■ PROBLEM TO SOLVE
According to the article on the cyberthreat sharing bill, by what vote did the House Intelligence Committee approve CISPA?

A House committee doesn’t change the cyberthreat sharing bill enough to win support from some digital rights groups
A U.S. House of Representatives committee failed to make the changes necessary to allay fears about government surveillance in a controversial cyberthreat sharing bill that’s moving toward a House vote, critics said.
The House Intelligence Committee, in voting 18-2 Wednesday to approve the Cyber Intelligence Sharing and Protection Act (CISPA), did not address concerns that the bill would allow private companies to share too much customer information with government agencies in the name of fighting cyberattacks, digital rights groups said.
Committee leaders expect the full House to vote on CISPA as soon as next week.
“Cyberhackers from nation-states like China, Russia, and Iran are infiltrating American cyber networks, stealing billions of dollars a year in intellectual property, and undermining the technological innovation at the heart of America’s economy,” Committee Chairman Mike Rogers, a Michigan Republican and cosponsor of the bill, said in a statement. “This bill takes a solid step toward helping American businesses protect their networks from these cyber looters.”
But digital rights groups said the bill still has major flaws. “The changes that were offered during the closed-door markup do nothing to address the specific concerns we’ve been expressing about the bill for months,” said Evan Greer, campaign manager at digital rights group Fight for the Future.
The bill will allow private companies to share a wide range of customer information they deem to be related to cyberthreats with U.S. agencies like the National Security Agency, Greer said in an email.
“The version of CISPA that passed out of Committee yesterday has several amendments that make it appear better on the surface, but do nothing to address the fundamental flaw with the bill, which is that it still allows massive amounts of private user data to be shared with secretive agencies,” he added. “It still provides sweeping legal protections for corporations that share our data.”

■ INFORMATION
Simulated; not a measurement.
{"formula": "AgBiPdS3", "space_group": "P2_12_12_1", "property": "relaxed structure and formation energy", "method": {"name": "r²SCAN", "program": "dft", "known_error": "On compounds other than oxides and halides in our tests, it missed measured formation enthalpies by 0.06 eV per atom and volumes by 1.6% on average. Its competing phases and elements may have used any of our builds. Put on one zero, their energies agreed within 0.13 meV per atom in nine of ten, but about one magnetic run in fifty ended in another state."}, "notes": ["The values with spin–orbit coupling rest on a further run, with no atom moved. All the others leave it out. In our tests on four compounds of Pb, formation energies lay 0.12 eV per atom below measured enthalpies on average without the coupling, and 0.03 below with it.", "The hull is built from a list of measured and predicted phases of these elements, in the same method. Most of those were relaxed by a learned potential and then loosely by DFT, which in a few left the potential's cell as it was.", "In our tests the cohesive energies of 22 transition metals missed by 0.4 eV per atom on average, and a compound carries its elements' errors in proportion.", "Without spin–orbit coupling, which lowers free atoms of Tl, Pb, Bi and Po, the cohesive energy is too high.", "A label such as S1 counts that element's sites, in the structure's order.", "Our list of phases has no other structure of this formula, so none was compared.", "r²SCAN puts Cu's and Ag's filled d levels too high, so such a compound's gap is typically 0.6 to 1.1 eV too narrow, and can close."], "caution": "Some of these results are doubtful; see the notes after them.", "values": {"formation_energy_eV_per_atom": -0.356, "energy_above_hull_meV_per_atom": 13, "cohesive_energy_eV_per_atom": 3.38, "band_gap_eV": 0.86, "gap_is_direct": false, "least_direct_gap_eV": 0.91, "density_g_per_cm3": 6.52, "volume_Å3_per_atom": 22.05, "magnetic_order": "none", "formation_energy_with_spin_orbit_eV_per_atom": -0.313, "band_gap_with_spin_orbit_eV": 0.79, "least_direct_gap_with_spin_orbit_eV": 0.81, "dimensions_of_bonding": 3, "is_polar": false, "nearest_neighbours_Å": {"Pd–S": 2.33, "Ag–S": 2.5, "Bi–S": 2.61}, "neighbours": {"Ag": "4 S at 2.50 to 2.62 Å and 2 Ag at 3.19 Å [AgS₄, with angles of 96 to 129°]", "Bi": "4 S (2 at 2.61, 1 at 2.71 and 1 at 2.99 Å) and 1 Pd at 3.30 Å [BiS₄, all to one side, with angles of 74 to 157°; 2 more S at 3.56 to 3.59 Å]", "Pd": "4 S (1 at 2.33, 1 at 2.35 and 2 at 2.38 Å) and 1 Bi at 3.30 Å [PdS₄ square]", "S1": "1 Pd at 2.38 Å, 2 Bi at 2.61 and 2.99 Å and 1 Ag at 2.62 Å", "S2": "2 Pd at 2.35 and 2.38 Å, 1 Ag at 2.58 Å and 1 Bi at 2.71 Å", "S3": "1 Pd at 2.33 Å, 2 Ag at 2.50 and 2.51 Å and 1 Bi at 2.61 Å"}, "shortest_distances_of_other_pairs_Å": {"Ag–Pd": 3.92}, "lowest_mixture_of_other_formulas": [{"formula": "AgBiS2", "space_group": "P3_121", "share_of_atoms": 0.667, "formation_energy_eV_per_atom": -0.32, "structure_is_from": "our own calculations"}, {"formula": "PdS", "space_group": "P4_2/m", "share_of_atoms": 0.333, "formation_energy_eV_per_atom": -0.467, "structure_is_from": "the Materials Project"}], "energy_above_that_mixture_meV_per_atom": 13}, "structure": {"cell": {"a": 4.748, "b": 8.085, "c": 13.788}, "sites": [["Ag", "4a", 0.0416, 0.1647, 0.441], ["Bi", "4a", 0.0518, 0.1586, 0.1237], ["Pd", "4a", 0.0114, 0.6017, 0.7452], ["S", "4a", 0.1827, 0.1114, 0.9138], ["S", "4a", 0.2346, 0.3475, 0.7131], ["S", "4a", 0.1868, 0.5794, 0.9023]], "relaxed_in": "r²SCAN", "before_relaxation": {"source": "a calculated one from the Open Quantum Materials Database", "space_group": "P2_12_12_1", "cell": {"a": 5.029, "b": 8.088, "c": 13.559}, "sites": [["Ag", "4a", 0.0334, 0.107, 0.4421], ["Bi", "4a", 0.0443, 0.1295, 0.1286], ["Pd", "4a", 0.0147, 0.6319, 0.7469], ["S", "4a", 0.1853, 0.1452, 0.9122], ["S", "4a", 0.2241, 0.3775, 0.7112], ["S", "4a", 0.225, 0.6241, 0.9013]]}}, "notes_on_the_results": {"notes": ["DFT reaches this structure both by itself and after a learned potential has taken the relaxation's first steps. No distortion of lower symmetry was looked for, except any that an order of spins or orbitals brings, so the crystal may be unstable against one.", "The crystal's relaxation moved far from the starting structure.", "Through its 4 S, Ag shares corners with 2 Ag (Ag–S–Ag 79°), 5 Bi and 5 Pd. Through its 4 S, Bi shares edges with 2 Pd, and corners with 5 Ag, 2 Bi (Bi–S–Bi 104°) and 1 Pd. Through its 4 S, Pd shares edges with 2 Bi, and corners with 5 Ag, 1 Bi and 2 Pd (Pd–S–Pd 118°).", "The formation energy is relative to fcc Ag, rhombohedral Bi, fcc Pd (ferromagnetic in r²SCAN, unlike the real metal; the moments lower that metal by about 10 meV per Pd atom) and orthorhombic S₈.", "No moments survive from a start with parallel spins.", "The band gap is indirect, from a point near k = (0.19, 0, 0) to a point near k = (0.33, 0, 0). At their nearest, the two edges' k-points lie 0.19 Å⁻¹ apart. The least direct gap lies at a point near k = (0.27, 0, 0). Here k is in the reciprocal axes of the conventional cell.", "Spin–orbit coupling changes the gap by at most a third, and on average narrows the direct gaps by under a third of the least one, so the bands are taken not to be inverted by it. Its band edges weren't searched for again with spin–orbit coupling, so its gap with that may be too wide."]}, "run_times": {"relaxation_and_ground_state": ["The learned potential PET-MAD, first guess at the structure, which DFT may not use (24 atoms): 13 s on 4 vCPUs (AMD EPYC).", "r²SCAN single point, 3 runs (24 atoms): from 30 s (30 k-points) to 63 s (24 k-points, spin-polarised) on 4 vCPUs (AMD EPYC), summing to 2.4 min.", "r²SCAN single point, 3 runs (24 atoms): from 17 s (72 k-points) to 22 s (96 k-points) on 16 vCPUs (AMD EPYC), summing to 60 s.", "r²SCAN relaxation, 2 runs (24 atoms): 34 s (40 k-points, 7 steps) and 34 s (24 k-points, 12 steps) on 16 vCPUs (AMD EPYC).", "r²SCAN single point with band energies, 3 runs (24 atoms, 48 k-points): from 18 s (bands at 7 k-points) to 38 s (bands at 80 k-points) on 16 vCPUs (AMD EPYC), summing to 79 s.", "r²SCAN+SOC single point with band energies (24 atoms, 30 k-points, bands at 15 k-points): 43 s on 16 vCPUs (AMD EPYC).", "Together these used 77 vCPU-minutes."]}}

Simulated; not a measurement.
{"formula": "MnRh4Ga3", "space_group": "R-3m", "property": "orbital make-up of the electronic states", "method": {"name": "r²SCAN, with Löwdin's projections of the states", "program": "our DFT code", "known_error": "In our tests on 61 crystals, our DFT code and VASP agreed within 0.05 eV on a centre and 1 point on a share nine times in ten, but another choice of orbitals often changes a share by 10 to 60% of itself, and typically moves a centre by 0.1 eV, or by 0.3 for an early metal's d and 0.7 for a metal's p."}, "notes": ["Our DFT code projects the states on free atoms' orbitals, made orthogonal by Löwdin's method, and our own script averages over energy, so counts and shares are approximate.", "A shell's centre is the mean energy of the middle 80% of its filled states, over all its element's atoms, and its marks are the means around their 10% and 90% points. Its count includes its share of the bonds, so a formally empty shell has one too.", "Energies are from the Fermi level, and states are counted down to −12 eV, or −17 for Ga 4s and Ga 4p. A shell may have gaps between its marks, so its centre is a mean and needn't be a level. Weight in a distant band can pull a mark far out, and the centre too.", "Densities of states are of both spins, and are converged to about 5%, except beside narrow peaks and in dips. Those at the Fermi level are averaged over about 0.1 eV, so beside a steep edge they take in its tail.", "The rest of the states lies in shells that aren't named, such as most elements' outer s, or in no orbital, as between the atoms. Most metals' empty p shells aren't projected on, so their neighbours' counts and shares take in part of that weight.", "The remaining notes are on the crystal's structure and ground state.", "r²SCAN can give a metal moments that are too large, or that the real one lacks, and can choose the wrong order."], "caution": "The crystal's structure or ground state is in some doubt; see the notes after the results.", "values": {"filled_shells": {"Mn 3d": {"electrons_per_atom": 5.5, "centre_eV": -2.99, "lower_mark_eV": -4.9, "upper_mark_eV": -1.1}, "Rh 4d": {"electrons_per_atom": 8.4, "centre_eV": -2.9, "lower_mark_eV": -5.2, "upper_mark_eV": -1.2}, "Ga 4s": {"electrons_per_atom": 1.0, "centre_eV": -7.82, "lower_mark_eV": -9.7, "upper_mark_eV": -3.9}, "Ga 4p": {"electrons_per_atom": 2.1, "centre_eV": -4.34, "lower_mark_eV": -7.8, "upper_mark_eV": -1.5}}, "states_at_the_fermi_level_per_eV_per_atom": 0.17, "mean_states_per_eV_per_atom_in_ranges_from_the_fermi_level": {"−1.5 to 0 eV": 0.58, "−0.3 to 0 eV": 0.2, "0 to 0.3 eV": 0.17, "0 to 1.5 eV": 0.4}, "shares_at_the_fermi_level_percent": {"Rh 4d": 60, "Ga 4p": 18, "Mn 3d": 12, "Ga 4s": 3, "the rest": 7}, "states_at_the_fermi_level_per_eV_per_atom_of_its_element": {"Mn 3d": 0.16, "Rh 4d": 0.2, "Ga 4s": 0.012, "Ga 4p": 0.083}}, "structure": {"cell": {"a": 4.256, "c": 20.811}, "sites": [["Mn", "3a", 0, 0, 0], ["Rh", "6c", 0, 0, 0.1275], ["Rh", "6c", 0, 0, 0.378], ["Ga", "3b", 0, 0, 0.5], ["Ga", "6c", 0, 0, 0.2535]], "relaxed_in": "r²SCAN", "starting_structure": "a guess, made by putting other elements into another crystal's structure, and relaxing or resizing it with learned potentials"}, "ground_state": {"method": "r²SCAN", "program": "our DFT code", "energy_above_hull_meV_per_atom": 0, "magnetic_order": "ferromagnetic"}, "notes_on_the_results": {"notes": ["Within 1.5 eV of the Fermi level the density of states, per eV and atom and averaged over about 0.1 eV, is highest (1.12) at the lower end of that range. Within 1.5 eV of the Fermi level it is lowest (0.16) at +0.10 eV.", "The remaining notes are on the crystal's structure and ground state.", "Learned potentials relaxed some other structures of this formula and put them higher, and DFT didn't calculate them, so one may still be lower."]}, "run_times": {"this_property": ["Our DFT code, r²SCAN single point with density of states (8 atoms, 10×10×10 k-mesh, 18×18×18 k-mesh for the density of states, spin-polarised): 63 s on 16 vCPUs (AMD EPYC)."]}}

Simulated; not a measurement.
{"formula": "AgAuZn", "space_group": "P-6m2", "property": "relaxed structure and formation energy", "method": {"name": "r²SCAN", "program": "dft", "known_error": "On alloys and other crystals with few anions or none in our tests, it missed measured formation enthalpies by 0.05 eV per atom and volumes by 1.5% on average. Its competing phases and elements may have used any of our builds. Put on one zero, their energies agreed within 0.13 meV per atom in nine of ten, but about one magnetic run in fifty ended in another state."}, "notes": ["A learned potential took the relaxation's first steps, and DFT finished it. No distortion of lower symmetry was looked for, except any that an order of spins or orbitals brings, so the crystal may be unstable against one.", "The values with spin–orbit coupling rest on a further run, with no atom moved. All the others leave it out.", "The hull is built from a list of measured and predicted phases of these elements, in the same method. Most of those were relaxed by a learned potential and then loosely by DFT, which in a few left the potential's cell as it was.", "In our tests the cohesive energies of 22 transition metals missed by 0.4 eV per atom on average, and a compound carries its elements' errors in proportion.", "The states at the Fermi level are averaged over about 0.1 eV.", "The formation energy is relative to fcc Ag, fcc Au and hcp Zn."], "caution": "Some of these results are doubtful; see the notes after them.", "values": {"formation_energy_eV_per_atom": -0.121, "energy_above_hull_meV_per_atom": 48, "cohesive_energy_eV_per_atom": 2.71, "band_gap_eV": 0.0, "states_at_fermi_level_per_eV_per_atom": 0.27, "unenhanced_sommerfeld_coefficient_mJ_per_K2_per_mol_of_atoms": 0.63, "density_g_per_cm3": 12.4, "volume_Å3_per_atom": 16.53, "magnetic_order": "none", "formation_energy_with_spin_orbit_eV_per_atom": -0.127, "band_gap_with_spin_orbit_eV": 0.0, "states_at_fermi_level_with_spin_orbit_per_eV_per_atom": 0.27, "dimensions_of_bonding": 3, "is_polar": false, "nearest_neighbours_Å": {"Au–Zn": 2.57, "Ag–Ag": 2.89}, "neighbours": {"Ag": "2 Ag at 2.89 Å, 6 Au at 2.95 Å and 6 Zn at 2.95 Å", "Au": "3 Zn at 2.57 Å, 2 Au at 2.89 Å and 6 Ag at 2.95 Å", "Zn": "3 Au at 2.57 Å, 2 Zn at 2.89 Å and 6 Ag at 2.95 Å"}, "lowest_mixture_of_other_formulas": [{"formula": "Ag2AuZn", "space_group": "I4/mmm", "share_of_atoms": 0.667, "formation_energy_eV_per_atom": -0.116, "structure_is_from": "Alexandria"}, {"formula": "AuZn", "space_group": "P2_13", "share_of_atoms": 0.333, "formation_energy_eV_per_atom": -0.232, "structure_is_by_analogy": true}], "energy_above_that_mixture_meV_per_atom": 34}, "structure": {"cell": {"a": 4.453, "c": 2.888}, "sites": [["Ag", "1a", 0, 0, 0], ["Au", "1d", "1/3", "2/3", 0.5], ["Zn", "1f", "2/3", "1/3", 0.5]], "relaxed_in": "r²SCAN", "before_relaxation": {"source": "a calculated one from the Alexandria database", "space_group": "P3m1", "cell": {"a": 4.502, "c": 2.926}, "sites": [["Ag", "1a", 0, 0, 0], ["Au", "1b", "1/3", "2/3", 0.4877], ["Zn", "1c", "2/3", "1/3", 0.5482]]}}, "notes_on_the_results": {"notes": ["The crystal's relaxation began in space group P3m1 with 3 atoms in the primitive cell, and ended within 0.03 Å of the higher symmetry of space group P-6m2.", "The crystal lies 48 meV per atom above another structure of this formula, one built by analogy with a form of CeAuZn, in space group P6_3/mmc. That structure has a formation energy of −0.169 eV per atom and 16.4 Å³ per atom, and is listed with 6 atoms in its primitive cell. On its own mesh of k-points, that structure's gap is zero in r²SCAN.", "The AuZn in the mixture lies 10 meV per atom below a measured form, which is in space group Pm-3m (COD 1510322).", "No lower state came from starting with parallel spins."]}, "run_times": {"relaxation_and_ground_state": ["The learned potential PET-MAD, first guess at the structure, which DFT may not use (3 atoms): 12 s on 4 vCPUs (AMD EPYC).", "r²SCAN single point, 4 runs (3 atoms): from 7 s (768 k-points, light settings) to 11 s (768 k-points, spin-polarised, light settings) on 4 vCPUs (Intel Xeon), summing to 35 s.", "r²SCAN relaxation (3 atoms, 975 k-points, 8 steps): 23 s on 4 vCPUs (Intel Xeon).", "r²SCAN relaxation (3 atoms, 4,608 k-points, 7 steps): 17 s on 16 vCPUs (Intel Xeon).", "r²SCAN single point with band energies (3 atoms, 1,050 k-points, bands at 449 k-points): 24 s on 4 vCPUs (Intel Xeon).", "r²SCAN single point with density of states (3 atoms, 3,087 k-points): 26 s on 4 vCPUs (Intel Xeon).", "r²SCAN+SOC single point with density of states (3 atoms, 3,087 k-points): 18 s on 16 vCPUs (Intel Xeon).", "Together these used 17 vCPU-minutes."]}}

■ ANSWER TO THE EXERCISE
18-2